→ What is required
Only an exact repetition of the lines from the one that holds "H atom transfer" to the end of the records is wanted.

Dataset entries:
Calculated properties

CsRb5Au2Br4 [C2/m], -1.5% biaxial strain in the (001) plane, other dimensions held
functional: evGW@r²SCAN
calculated minimum direct band gap: 5.968 eV

Sn3Pb3C4Ge2 [Cm]
functional: r2SCAN meta-GGA
avg. distance from Pb to its 2 NNs: 2.348 Å
avg. distance from Sn to its 2 NNs: 2.216 Å

ZrSn2S3Se3 [P3m1], +1% (0001) biaxial strain
functional: r²SCAN+D3(BJ)
calculated minimum direct band gap: 1.261 eV

SrHfPd2Al [I-4m2]
functional: MACE-MPA-0 (machine-learned potential)
frequency of the lowest Γ-point optical mode (negative values denote imaginary frequencies): 84.71 1/cm

BaCu2GeS4 [P3121], -0.8% biaxial strain in the (0001) plane
functional: HSE06 hybrid DFT
calculated E_gap: 2.4 eV
experiment: unstrained BaCu2GeS4 (P3121): band gap = 2.47 eV (powder)

RbZnScBr6 [P312]
functional: RS-DDH
calculated minimum direct band gap: 5.492 eV

YNiGe2 [R-3m]
functional: r2SCAN meta-GGA
N(E) within ~0.2 eV of EF: 0.294 states/eV per atom
Fermi velocity averaged over the Fermi surface: 6.492 10⁵ m/s
unscreened plasma energy averaged over polarisation directions: 4.497 eV
bare in-plane plasma frequency ωp,ab: 4.445 eV
Drude plasma frequency for light polarized along c: 4.598 eV
⟨ρλ⟩ (orientational average): 17.61 10⁻¹⁶ Ω m²

HfZrTiSe6 [P312]
functional: rVV10
volume: 25 A^3/atom

Cd7Se6Te [R3m]
functional: MACE-MPA-0 (machine-learned potential)
elastic modulus C44: 11.18 GPa
isotropic Poisson ratio (VRH): 0.349
polycrystalline longitudinal sound velocity: 3.240 km/s
polycrystalline transverse sound velocity: 1.560 km/s
θD from elastic constants: 165.9 K

CdB2PbO6 [R-3]
functional: M06-SX
calculated minimum direct band gap: 3.934 eV

double perovskite Ba2ScNbO6, P = 4 GPa
functional: DFT (PBEsol)
remark: without LO-TO splitting
highest optical phonon frequency at Γ: 820 1/cm

PdPtAgGa [I4/mmm], -2% (001) biaxial strain
functional: DFT (PBEsol)
frequency of the lowest Γ-point optical mode (negative values denote imaginary frequencies): 81.19 1/cm

ScBiSe [I4/mmm]
functional: DFT (PBEsol)
frequency of the lowest Γ-point optical mode (negative values denote imaginary frequencies): -33.24 1/cm

PtNi4 [I4/m]
functional: N12
calculated E_gap: 0.0 eV

ordered Cs0.5Rb0.5NaCdO2 [Cm]
functional: MACE-MPA-0 (machine-learned potential)
bulk modulus K: 38 GPa

ordered ZrS2Br1.5Cl0.5 [P1]
functional: DD-r²SCANH
calculated E_gap: 3.0 eV

As2OS2 [P1]
functional: rVV10
remark: doubtful
reciprocal of the direction-averaged inverse hole effective mass: 0.535 m0

tau-MnAl [P4/mmm]
functional: r²SCAN+rVV10
N(E) within ~0.4 eV of EF: 0.514 states/eV per atom
degree of spin polarisation around EF: -42.35 %
highest spin moment of any atom: 2.858 Bohr magnetons
experiment: MnAl (τ, P4/mmm): ordered moment = 1.94 μB (for Mn)

Li6S2Se [I4/mmm]
functional: optB88-vdW
remark: doubtful
conduction-band effective mass: 0.40 m0

Rb2SO2F4 [I4/mmm]
functional: CAM-B3LYP
calculated E_gap: 9.7 eV

LaZnSi [I41md]
functional: DFT-LDA
N(E) within ~0.2 eV of EF: 0.752 states/eV per atom

BaAgSi3 [I4mm]
functional: r2SCAN meta-GGA
phonon-limited basal-plane resistivity at 300 K: 15.87 micro-ohm cm
phonon resistivity ρph parallel to c at T = 300 K: 91.44 micro-ohm cm
λep: 0.434
electron mean free path λ (300 K): 9.410 nm

perovskite Ti3AlC, +1.2% (001) biaxial strain
functional: PET-MAD-S 1.6 (machine-learned potential)
total energy per atom referenced to zero strain: 3.577 meV atom⁻¹
avg. in-plane stress (+ = tension): 3.286 GPa

TaAlN [P4/nmm]
functional: HSE06 hybrid DFT
formation energy per atom: -0.6 eV per atom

Computed values

Task: estimate the PET-OMat-S (machine-learned potential) result for the neutral N vacancy (V_N) (next to 3 In and 3 Sc) in AlScInN3 (P3m1, #156) (relative to the pure elements, supercell of 24 atoms).
Answer: formation enthalpy 2.4 eV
When R-3m YOF(01-12) on Im-3m Fe(110) is calculated with r2SCAN+rVV10 (remark: this method missed its lab check), the film material's bulk static relative permittivity normal to the interface is 12.1 and the high-frequency relative permittivity ε∞ of the film's bulk crystal along the interface normal is 3.31.
When a HfO2 (010) [Pbca]/HfN (100) [Fm-3m] stack is calculated with r2SCAN+rVV10 (remark: this method missed its lab check), the film material's bulk static relative permittivity normal to the interface is 22.4 and the high-frequency relative permittivity ε∞ of the film's bulk crystal along the interface normal is 4.88.
When an AlN (10-10) [P6_3mc]/Mo (110) [Im-3m] stack is calculated with r2SCAN+rVV10 (remark: this method missed its lab check), the film material's bulk static relative permittivity normal to the interface is 7.74 and the high-frequency relative permittivity ε∞ of the film's bulk crystal along the interface normal is 4.19.
We ran r2SCAN+rVV10 on C2/m Al2O3(100) on Fm-3m VN(100) (remark: this method missed its lab check) and found that its film material's bulk static relative permittivity normal to the interface is 8.03 and its high-frequency relative permittivity ε∞ of the film's bulk crystal along the interface normal is 3.01.
We ran r2SCAN+rVV10 on R-3c AlF3(01-12) on Fm-3m TiC(100) (remark: this method missed its lab check) and found that its film material's bulk static relative permittivity normal to the interface is 4.84 and its high-frequency relative permittivity ε∞ of the film's bulk crystal along the interface normal is 1.98.
We ran r2SCAN+rVV10 on a LaOBr (001) [P4/nmm]/Au (100) [Fm-3m] stack (remark: this method missed its lab check) and found that its film material's bulk static relative permittivity normal to the interface is 11.1 and its high-frequency relative permittivity ε∞ of the film's bulk crystal along the interface normal is 4.27.
When a MgF2 (100) [P4_2/mnm]/Cu (110) [Fm-3m] stack is calculated with r2SCAN+rVV10 (remark: this method missed its lab check), the film material's bulk static relative permittivity normal to the interface is 5.29 and the high-frequency relative permittivity ε∞ of the film's bulk crystal along the interface normal is 1.96.
When Pbca HfO2(010) on I4/mmm WSi2(001) is calculated with r2SCAN+rVV10 (remark: this method missed its lab check), the film material's bulk static relative permittivity normal to the interface is 22.4 and the high-frequency relative permittivity ε∞ of the film's bulk crystal along the interface normal is 4.88.
We ran r2SCAN+rVV10 on a SrF2 (111) [Fm-3m]/Ir (111) [Fm-3m] stack (remark: this method missed its lab check) and found that its film material's bulk static relative permittivity normal to the interface is 6.49 and its high-frequency relative permittivity ε∞ of the film's bulk crystal along the interface normal is 2.18.
We ran r2SCAN+rVV10 on a BaF2 (110) [Fm-3m]/SrRuO3 (100) [Pnma] stack (remark: this method missed its lab check) and found that its film material's bulk static relative permittivity normal to the interface is 7.33 and its high-frequency relative permittivity ε∞ of the film's bulk crystal along the interface normal is 2.30.
When a HfO2 (001) [P4_2/nmc] (distorted by relaxation)/W (100) [Im-3m] stack is calculated with r2SCAN+rVV10 (remark: this method missed its lab check), the film material's bulk static relative permittivity normal to the interface is 16.9 and the high-frequency relative permittivity ε∞ of the film's bulk crystal along the interface normal is 4.48.
We ran r2SCAN+rVV10 on a LaOF (001) [P4/nmm]/WN (10-10) [P-6m2] stack (remark: this method missed its lab check) and found that its film material's bulk static relative permittivity normal to the interface is 10.7 and its high-frequency relative permittivity ε∞ of the film's bulk crystal along the interface normal is 3.15.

Calculated properties

hydroxylated monoclinic ZrO2(-111) surface (4.5 bridging OH/nm²), Si atom (in C4H12NSi; bonded to 2 H and N, and to O of the surface) of the adsorbed product of the step O-H* + SiH2(NEt2)2 → O-SiH2(NEt2)* + HNEt2, adsorbed at a surface density of 0.75 × 10¹⁴ per cm²
functional: PBEsol ΔSCF on r2SCAN+rVV10 geometries
remark: not checked against measurements; the product may have lower forms
core-level Si 2p3/2 binding-energy shift (relative to Si bonded to 2 H and 2 N in gaseous SiH2(NEt2)2): -0.06 eV

bare TiN(100), Si atom (bonded to C and 3 Cl, and to N of the surface) of intact adsorbed Si(nPr)Cl3, coverage 0.86 per nm²
functional: RPBE ΔSCF on r2SCAN+rVV10 geometries
remark: its lab check passed, but had no case like this; at best metastable, as a reacted form is lower; a bond of the surface opens
Si 2p3/2 core-level binding energy (CLBE, Fermi-level reference, aligned to one measured peak): 102.31 eV

α-cristobalite SiO2(101) surface with 4.9 single silanol groups per nm², band of the O-H stretch of hydrogen-bonded OH bonded to Si (the higher in wavenumber of 2 such; one mode per cell) at the reacting site after the step O-SiH2I* + H2O → O-SiH2(OH)* + HI (earlier: SiH2I2 binds at O-H and loses I as HI), slab model with a cell area of 1.6 nm²
functional: PBEsol
remark: the product may have lower forms
mean bond length ⟨r⟩ of the stretching bonds: 0.992 Å

H atom transfer from adsorbed SiHI3 to the Si-terminated TaSi2(10-12) surface, leaving SiI3*
functional: harmonic transition-state theory on RPBE//rev-vdW-DF2
common logarithm of the rate constant of the back reaction in s⁻¹ per site, at 300 °C and unit coverages: 2.2
log10 of the reactive sticking coefficient at 300 °C: -10.5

Q: What does SevenNet-l3i5 (machine-learned potential) give for the (11-20) CuKTe surface (P-6m2, hexagonal) (d_slab = 19.7 Å)?
A: The surface energy is 0.33 J/m^2.

Task: estimate the HISS result for low cristobalite (O2Si).
Answer: theoretical largest Eg near the Fermi energy 8.387 eV and theoretical energy of the lowest unoccupied state relative to the highest occupied state 8.387 eV
Measurements on O2Si (amorphous, fused silica) find a band gap of 9.0 eV (298 K).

→ Output for this exercise
H atom transfer from adsorbed SiHI3 to the Si-terminated TaSi2(10-12) surface, leaving SiI3*
functional: harmonic transition-state theory on RPBE//rev-vdW-DF2
common logarithm of the rate constant of the back reaction in s⁻¹ per site, at 300 °C and unit coverages: 2.2
log10 of the reactive sticking coefficient at 300 °C: -10.5

Q: What does SevenNet-l3i5 (machine-learned potential) give for the (11-20) CuKTe surface (P-6m2, hexagonal) (d_slab = 19.7 Å)?
A: The surface energy is 0.33 J/m^2.

Task: estimate the HISS result for low cristobalite (O2Si).
Answer: theoretical largest Eg near the Fermi energy 8.387 eV and theoretical energy of the lowest unoccupied state relative to the highest occupied state 8.387 eV
Measurements on O2Si (amorphous, fused silica) find a band gap of 9.0 eV (298 K).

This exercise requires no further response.